• Instructions to follow:
Below are entries; output exactly the lines from the one with "cubic strontium magnesium" to the one with "1.029 states/eV per atom \\", both included, and nothing else.

[Dataset entries]
{"compound": "LiSbS2", "space_group": "P4/mmm, No. 123", "method": "HSE06 hybrid DFT", "formation energy [eV/atom]": -0.64}
{"compound": "magnesium thioaluminate (MgAl2S4)", "space_group": "R-3m, No. 166", "method": "r2SCAN meta-GGA", "atomic volume [Å³ per atom]": 21.1, "experiment": "MgAl2S4 (Pnma): volume = 19.10 Å³/atom (diffraction)"}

Simulation summary

a-SiO₂ (4.1 OH/nm²), reaction O-H* + HfCp2Cl2 → O-Hf(C5H5)2Cl* + HCl (HfCp2Cl2 = dichlorobis(cyclopentadienyl)hafnium) at a full inhibitor layer of bis(dimethylamino)dimethylsilane (bound by SiMe2(NMe2)2 + H* → SiC4H12N* + C2H7N; 2.1 per nm²), less one molecule per cell,, 1.45 nm² cell, gas at 10 Pa | transition-state theory on rev-vdW-DF2//r2SCAN+rVV10 (remark: not checked against measurements; one patch of a glass that a learned potential made; the reference layer relaxed to a lower form; the slab has a lower form; with estimated vibrations) | Arrhenius activation energy of the reaction from the adsorbed state at 250 °C 1.22 eV | common logarithm of the forward reaction rate coefficient (per second, from the adsorbed state) at 250 °C 0.0 | log10 k_r (reverse reaction, k_r in s⁻¹) at 250 °C 7.7 | log10 of the reaction probability per impingement at T = 250 °C -11.0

At the DFT-HSE06 level, NaLi$_2$O$_9$ [Imm2, no. 44] shows a volume of 10.6 Å³/atom. At the MS-PBEl level, In2Ga2AsP2Sb [P2] (+1% biaxial strain in the (100) plane) (remark: doubtful: the gap is so narrow that the bands may be crossed or inverted) shows a calculated band gap of 0.06 eV. According to DFT-r2SCAN, Sc2PBi [P63/mmc] has a formation energy of -1.26 eV/atom. According to DD-RSH-CAM, BaMgAsCl [P4/nmm, no. 129] has a calculated smallest direct gap of 2.611 eV. At the r²SCAN+D3(BJ) level, LuInO$_3$ [P2$_1$/m, no. 11] shows a static dielectric constant of 9.5. At the DFT-HSE06 level, YRu$_2$GeSi [I4mm, no. 107] ((001) plane strained biaxially by +1%) shows a volume of 17.1 Å³/atom. At the DFT-PBEsol level, In$_4$Al$_2$NSb$_5$ [Pm, no. 6] shows a density of states within about 0.4 eV of the Fermi level of 0.177 states/eV per atom, a shear modulus (Hill average) of 20.26 GPa, a Young's modulus (Hill average) of 53.68 GPa, a Poisson's ratio (Hill average) of 0.325, a longitudinal speed of sound in a polycrystal of 3.784 km/s and a transverse speed of sound in a polycrystal of 1.928 km/s. At the GW (G0W0@PBE) level, In$_4$AlPAs$_4$ [Imm2, no. 44] (external pressure of 1.5 GPa) shows a calculated band gap of 0.94 eV. At the DFT-r2SCAN level, ordered Hf$_{0.5}$Ti$_{0.5}$O$_2$ [C2/m, no. 12] shows a lowest optical phonon at the zone centre (negative if imaginary) of 48.62 cm⁻¹. Measurements on unstrained CdZnSe2 (alloy, F-43m) find a band gap of 2.1 eV (experimental value quoted from Adachi's 2009 compilation). At the mTASK level, CdZnSe2 [R3m] (+2% biaxial strain in the (0001) plane) shows a calculated smallest direct gap of 2.317 eV. At the DFT-PBEsol level, RbCsSb2STe3 [P1, triclinic] shows a longitudinal speed of sound in a polycrystal of 1.959 km/s, a transverse speed of sound in a polycrystal of 1.051 km/s and an elastic Debye temperature of 102.1 K. At the SevenNet-0 (machine-learned potential) level, LuTaO4 [Cmcm] (remark: without LO-TO splitting) shows a highest zone-center phonon frequency of 888 cm-1. At the DFT-PBEsol level, Ca$_3$Sc$_2$Os [P4/mmm, no. 123] (remark: without LO-TO splitting) shows a highest zone-center phonon frequency of 294 cm-1. According to PET-OMat-S (machine-learned potential), B$_5$PAs$_2$Sb$_2$ [Imm2, no. 44] has a bulk modulus of 116 GPa. At the r²SCAN+rVV10 level, ordered Sn$_{0.5}$Ge$_{1.5}$O$_3$ [R3, no. 146] (external pressure of 0.5 GPa) shows a volume of 14.0 Å³/atom. According to rMS-RPBEl, V$_4$W [R$\bar{3}$m, no. 166] has a calculated band gap of 0.00 eV.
Calculated properties

Crystal & Symmetry & Case & Theory & Remark & Result \\
\hline
tetragonal hafnium germanide Hf$_{3}$Ge$_{2}$ & P4/mbm & Cd$_{Ge}$ center, 1 out of 12 & PBEsol & - & DOS within ~0.4 eV of E$_{F}$ 0.681 states/eV per atom \\
ScPt12Sn3 & P4/mmm & neutral Pt vacancy (site 5 of 5), 32-atom cell & HSE06 & - & DOS within ~0.4 eV of E$_{F}$ 0.355 states/eV per atom \\
orthorhombic yttrium platinum silicide Y$_{3}$Pt$_{2}$Si$_{3}$ & Cmcm & Al$_{Si}$ center (9-fold site), 1 out of 18 & PBEsol & - & DOS within ~0.4 eV of E$_{F}$ 0.448 states/eV per atom \\
tetragonal Pd$_{7}$SnP$_{2}$Te$_{2}$ & I4/mmm & S$_{P}$ center, 12.5% S-doped & PBEsol & - & DOS within ~0.4 eV of E$_{F}$ 0.401 states/eV per atom \\
tetragonal LaNiGa$_{3}$ intermetallic & I4mm & Al$_{Ga}$ center (6-fold site), 1 out of 15 & PBEsol & - & DOS within ~0.4 eV of E$_{F}$ 0.503 states/eV per atom \\
monoclinic hafnium niobium carbide Hf$_{4}$NbC$_{5}$ & C2/m & V$_{C}^{0}$ center (site 1 of 3), 30-atom supercell & PBEsol & doubtful: it relaxed to a cell whose proportions differ from the given one's by over 8% & DOS within ~0.4 eV of E$_{F}$ 0.224 states/eV per atom \\
Hf6FeTe2 & P31m & Cl substituting for Te, 1 in 6 & PBEsol & - & DOS within ~0.4 eV of E$_{F}$ 0.730 states/eV per atom \\
Ta7W5 & Cmmm & neutral Ta vacancy (next to 7 Ta and 7 W), 24-atom cell & r2SCAN+SOC & - & DOS within ~0.4 eV of E$_{F}$ 0.859 states/eV per atom \\
orthorhombic InGa$_{3}$N$_{2}$As$_{2}$ & Cmm2 & - & PBEsol & - & DOS within ~0.4 eV of E$_{F}$ 0.157 states/eV per atom \\
rhombohedral palladium selenide Pd$_{3}$Se$_{4}$ & R$\bar{3}$m & - & r2SCAN+D3(BJ) & - & DOS within ~0.4 eV of E$_{F}$ 0.378 states/eV per atom \\
1T-TiSe2 & P-3m1 & Ir substituting for Ti, 1 in 9 & HSE06 & - & DOS within ~0.4 eV of E$_{F}$ 0.162 states/eV per atom \\
tetragonal Pd$_{2}$CuIn intermetallic & P4/mmm & B$_{i}^{0}$ center, 32-atom supercell & r2SCAN+SOC & - & DOS within ~0.4 eV of E$_{F}$ 0.290 states/eV per atom \\
orthorhombic Ti$_{3}$NSe & Cmcm & Br$_{Se}$ center, 1 out of 6 & PBEsol & - & DOS within ~0.4 eV of E$_{F}$ 0.639 states/eV per atom \\
cubic strontium magnesium nitride Sr$_{6}$Mg$_{2}$N & Fm$\bar{3}$m & - & r2SCAN & - & DOS within ~0.4 eV of E$_{F}$ 0.896 states/eV per atom \\
cubic Ta$_{3}$Mo intermetallic & Fm$\bar{3}$m & Mo$_{Ta}^{0}$ center (next to 4 Mo and 4 Ta), 32-atom supercell & PBEsol & - & DOS within ~0.4 eV of E$_{F}$ 1.029 states/eV per atom \\
trigonal zirconium nickel germanide ZrNi$_{6}$Ge$_{6}$ & P$\bar{3}$1m & Al$_{Ge}$ center (site 2 of 3), 1 out of 18 & LDA & - & DOS within ~0.4 eV of E$_{F}$ 0.646 states/eV per atom \\
CsCl-type RhIn & Pm-3m & Zr substituting for In, 12.5% Zr & optB88-vdW & - & DOS within ~0.4 eV of E$_{F}$ 0.545 states/eV per atom \\
Hf2TaAlC3 & R3m & - & HSE06 & - & DOS within ~0.4 eV of E$_{F}$ 0.267 states/eV per atom \\
tetragonal MgAuZn$_{2}$ intermetallic & I4/mmm & Cd$_{Zn}$ center, 1 out of 16 & HISS & doubtful & DOS within ~0.4 eV of E$_{F}$ 0.192 states/eV per atom \\
USn3 & P4/mmm & neutral U vacancy, 32-atom cell & mBEEF & - & DOS within ~0.4 eV of E$_{F}$ 0.991 states/eV per atom; spin polarization P close to the Fermi level 19.14 %; maximum local spin moment 2.442 Bohr magnetons \\
Ta5W2CN6 & P3m1 & O substituting for N (site 3 of 6), 16.7% O & r2SCAN & - & DOS within ~0.4 eV of E$_{F}$ 0.298 states/eV per atom \\
monoclinic SrAlP$_{2}$O$_{8}$ & C2/m & - & r2SCAN & - & DOS within ~0.4 eV of E$_{F}$ 0.594 states/eV per atom \\
orthorhombic Sr$_{2}$Rh$_{5}$Zn$_{5}$ intermetallic & Pmmm & V$_{Rh}^{0}$ center (next to 3 Rh and 5 Zn), 24-atom supercell & HSE12 & - & DOS within ~0.4 eV of E$_{F}$ 0.332 states/eV per atom \\
NbMo & Pm-3m & Hf substituting for Nb, 25% Hf & WC & - & DOS within ~0.4 eV of E$_{F}$ 0.989 states/eV per atom \\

• Result for this exercise:
cubic strontium magnesium nitride Sr$_{6}$Mg$_{2}$N & Fm$\bar{3}$m & - & r2SCAN & - & DOS within ~0.4 eV of E$_{F}$ 0.896 states/eV per atom \\
cubic Ta$_{3}$Mo intermetallic & Fm$\bar{3}$m & Mo$_{Ta}^{0}$ center (next to 4 Mo and 4 Ta), 32-atom supercell & PBEsol & - & DOS within ~0.4 eV of E$_{F}$ 1.029 states/eV per atom \\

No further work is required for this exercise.